Conceding everything that is claimed for the rejected evidence, the facts which it would have tended to prove are wholly irrelevant and immaterial, unless the testamentary power continued to exist after the decease of the widow. That, indeed, is the cardinal question in the case. If the power was limited to the lifetime of the widow, the executor’s vendee *93took no title, and the beneficial plaintiff below was entitled to a verdict for an undivided moiety of the lots.

It is not even claimed that any part of the purchase-money was ever paid to or received by either of the devisees in remainder, nor that either of them ever did or omitted to do anything whereby they could be estopped from denying the authority of the surviving executor to sell. The controlling question therefore is, as above stated, whether the testamentary power was limited to the lifetime of the widow?

The devise, as we have seen, is to the widow for life, remainder in fee to Sarah Ermentrout and plaintiff below as tenants in common. It appears to have then occurred to the testator that for the better and more certain support of his widow, it was advisable to authorize his executors, in their discretion, to sell the real estate, invest the proceeds, etc.; and he accordingly created the testamentary power in question, directing the proceeds of the sale to be invested and interest paid annually to his widow, with the right to use as much of the principal as might be necessary for her support. It is very evident that testator’s wife was the chief object of his bounty, and that the power was created for her benefit, and for no other purpose. There is nothing in the will to indicate that it was intended to be exercised for the purpose of converting the land into money to pay debts or for distribution.
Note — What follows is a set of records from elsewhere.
{"formula": "TlZr2N MAX phase", "xc": "r²SCAN", "density [g/cm³]": 9.413, "mean distance to the nearest neighbour [Å]": 2.491, "lattice constant a [Å]": 3.317, "lattice constant c [Å]": 14.84, "mean distance from the Tl site to its 12 nearest neighbours [Å]": 3.224, "lab value": "density = 9.6 g/cm³ (M2AX (211 MAX phase), theoretical density from lattice parameters), a = 3.3, c = 14.71 Å (MAX phase)"}
{"formula": "Cr3PtAu4", "sg": "P2/m", "case": "+2.4% uniaxial strain along [100]", "xc": "GGA-PBEsol", "magnetic moment [μB per atom]": 0.00}
{"formula": "tetragonal V2Se", "sg": "P4/nmm", "case": "+2.4% uniaxial strain along [001]", "xc": "r2SCAN+D3(BJ)", "lattice constant a [Å]": 3.126, "lattice constant c [Å]": 9.715, "density [g/cm³]": 6.328, "mean distance to the nearest neighbour [Å]": 2.539, "shortest distance from Se to its first shell of neighbours [Å]": 2.507, "longest distance from Se to its first shell of neighbours [Å]": 2.634}
{"formula": "Mn3Sn", "sg": "Pm-3m", "xc": "GGA-PBEsol", "remark": "not the ground state", "volume [Å³ per atom]": 13.4, "lab value": "Mn3Sn (P63/mmc): volume = 15.77 Å³/atom (diffraction)"}
{"formula": "trigonal TaZrHfSe6", "sg": "P3m1", "case": "+0.5% biaxial strain in the (0001) plane", "xc": "rev-vdW-DF2", "volume [Å³ per atom]": 24.0}
{"formula": "tetragonal NbNa2CsO4", "sg": "I-42m", "xc": "DD-RSH-CAM", "computed smallest direct gap [eV]": 7.468}
{"formula": "monoclinic ordered Hf0.5Zr0.5Ti2MoC3", "sg": "Pm", "xc": "HSE", "computed band gap [eV]": 0.00}
{"formula": "zinc-blende GaN", "sg": "F-43m", "case": "-2.4% uniaxial strain along [110], other dimensions held", "xc": "GW (G0W0 from PBEsol)", "computed band gap [eV]": 2.99, "lab value": "unstrained GaN (zincblende, F-43m): band gap = 3.3 eV (low temperature)"}
{"formula": "Ni2AgCu5", "sg": "C2/m", "case": "+2% biaxial strain in the (010) plane, other dimensions held", "xc": "EAM (force field)", "energy relative to the unstrained cell [meV/atom]": 7.903, "mean in-plane stress, positive in tension [GPa]": 4.853}
{"formula": "MgVN2", "sg": "R-3m", "case": "spins ferromagnetic", "xc": "HISS", "largest spin moment on one atom [μB]": 0.900}
{"formula": "monoclinic AuMnSe4", "sg": "P2/m", "case": "spins parallel", "xc": "GGA-PBEsol", "lattice constant a [Å]": 4.896, "lattice constant b [Å]": 3.622, "lattice constant c [Å]": 7.020, "density [g/cm³]": 7.576, "mean distance to the nearest neighbour [Å]": 2.431}
{"formula": "tetragonal In3Y2Ce", "sg": "P4/mmm", "xc": "HSE", "remark": "doubtful: it includes the strain energy of another functional's geometry", "formation energy [eV per atom]": -0.69}
{"formula": "trigonal MoNb6TaC4", "sg": "P3m1", "xc": "r2SCAN+SOC", "remark": "doubtful: it includes the strain energy of another functional's geometry", "formation energy [eV per atom]": -0.58}
{"formula": "Pb4HgTe5", "sg": "I4/mmm", "case": "+2% biaxial strain in the (001) plane, other dimensions held", "xc": "r²SCAN", "energy relative to the unstrained cell [meV/atom]": 8.212, "mean in-plane stress, positive in tension [GPa]": 1.855}
{"formula": "TiIr5", "sg": "F-43m", "xc": "r²SCAN", "formation energy [eV per atom]": 0.12}
{"formula": "orthorhombic NiPt3Co4", "sg": "Immm", "xc": "EAM (force field)", "lowest optical phonon at the zone centre (negative if imaginary) [cm⁻¹]": 89.37}
{"formula": "orthorhombic Al6NiRhCo4", "sg": "Imm2", "case": "-0.5% uniaxial strain along [001]", "xc": "HSE", "magnetic moment [μB per atom]": 0.29}
{"formula": "trigonal ZnHgCd4Te6", "sg": "P3m1", "case": "+3% uniaxial strain along [0001], other dimensions held", "xc": "B3LYP", "computed band gap [eV]": 1.23}
{"formula": "tetragonal TiGeO4", "sg": "I-4", "xc": "r²SCAN", "electron effective mass [electron masses]": 1.97}
{"formula": "cubic In2Sc6N", "sg": "Fm-3m", "xc": "PET-OMat-S (machine-learned potential)", "remark": "without LO-TO splitting", "highest zone-center phonon [cm⁻¹]": 440}
{"formula": "trigonal Cd5PbSe4Te2", "sg": "P3m1", "xc": "PET-OMat-S (machine-learned potential)", "volume [Å³ per atom]": 33.7}
{"formula": "Pt3Au7", "sg": "Amm2", "case": "on the lattice of Pt3Pd7", "xc": "r²SCAN", "mean distance to the nearest neighbour [Å]": 2.756, "mean distance from the Au site to its 12 nearest neighbours [Å]": 2.775}
{"formula": "cubic Co", "sg": "Fm-3m", "xc": "CHGNet 0.3.0 (machine-learned potential)", "volume [Å³ per atom]": 10.8, "lab value": "volume = 11.13 Å³/atom (diffraction)"}
{"formula": "Zr2TiPtSe8", "sg": "P2/m", "case": "at 2 GPa", "xc": "rev-vdW-DF2", "volume [Å³ per atom]": 22.1}
{"formula": "tetragonal NiCo4RhCu2", "sg": "P4/mmm", "case": "on the lattice of Ir2RhCo4Ni", "xc": "rVV10", "density of states within about 0.2 eV of the Fermi level [states/eV per atom]": 1.572, "spin polarisation near the Fermi level [%]": -76.14, "largest spin moment on one atom [μB]": 1.804, "orbital moment of the most magnetic element [μB]": 0.128}
{"formula": "1T-VTe2", "case": "+0.5% uniaxial strain along [0001]", "xc": "rev-vdW-DF2+SOC", "density of states within about 0.2 eV of the Fermi level [states/eV per atom]": 0.742, "largest spin moment on one atom [μB]": 0.803, "largest orbital moment on one atom, in size [μB]": 0.011}
{"formula": "tetragonal CrAgNaO4", "sg": "I-4", "xc": "PET-MAD-S 1.6 (machine-learned potential)", "remark": "without LO-TO splitting", "highest zone-center phonon [cm⁻¹]": 875}
{"formula": "cubic InAgAuPd", "sg": "F-43m", "xc": "GGA-PBEsol", "formation energy [eV per atom]": -0.25}
{"formula": "monoclinic Hg6PbZnSe8", "sg": "Pm", "xc": "M05", "computed smallest direct gap [eV]": 2.090}
{"formula": "tetragonal BiIn2S", "sg": "P4/mmm", "xc": "GGA-PBEsol", "elastic Debye temperature [K]": 203.7}
{"formula": "Mn2N", "sg": "P63/mmc", "xc": "revTPSS", "density of states within about 0.2 eV of the Fermi level [states/eV per atom]": 0.873}
{"formula": "cubic SnSr6O8", "sg": "Fm-3m", "xc": "r²SCAN", "lattice constant a [Å]": 10.15, "density [g/cm³]": 4.900, "mean distance to the nearest neighbour [Å]": 2.352}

The sole object was to provide for the supjiort of the widow, in case his executors considered it necessary to sell for that purpose. The power was therefore exercisable only during her lifetime, and upon her death it ceased to exist. No principle is better settled than that when the object for which a power has been created has been accomplished, or has become impossible or unattainable, the power itself ceases to exist: Wilkinson v. Buist, 124 Pa. 253; Eby v. Dix, 6 West. Rep. 509, and cases there cited. The reasoning of our brother Clark in the first cited case is applicable here.

Neither of the assignments of error is sustained.

Judgment affirmed.






Dissenting Opinion

Mr. Justice Mitchell,

dissenting:

In this case, as in Wilkinson v. Buist, 124 Pa. 253, I concur entirely in the principle determined, that the duration of the power to sell depends on the intent of the testator. But in this, *94as in that case, I am unable to read the particular will in controversy in the same way as my brethren.

In the present case the testator gave his entire estate, real, personal, and mixed, to his wife for life, but with power to consume, necessarily implied as to the personalty, and expressly given as to sale and use of the proceeds of the realty. “After her death the remainder of the estate is to be divided as follows: to Charles Reedy '.....I give and bequeath twenty-five dollars; to Sarah Ermentrout......one half of the estate remaining,” etc. I am of opinion that the testator meant to treat his whole estate as one fund, to be applied to his wife’s use during her life, and whatever was left at her death was to be treated in the same way as a single fund, irrespective of whether it came from personalty or realty. There was a clear intent that the executor should make distribution, and the power to sell therefore survived.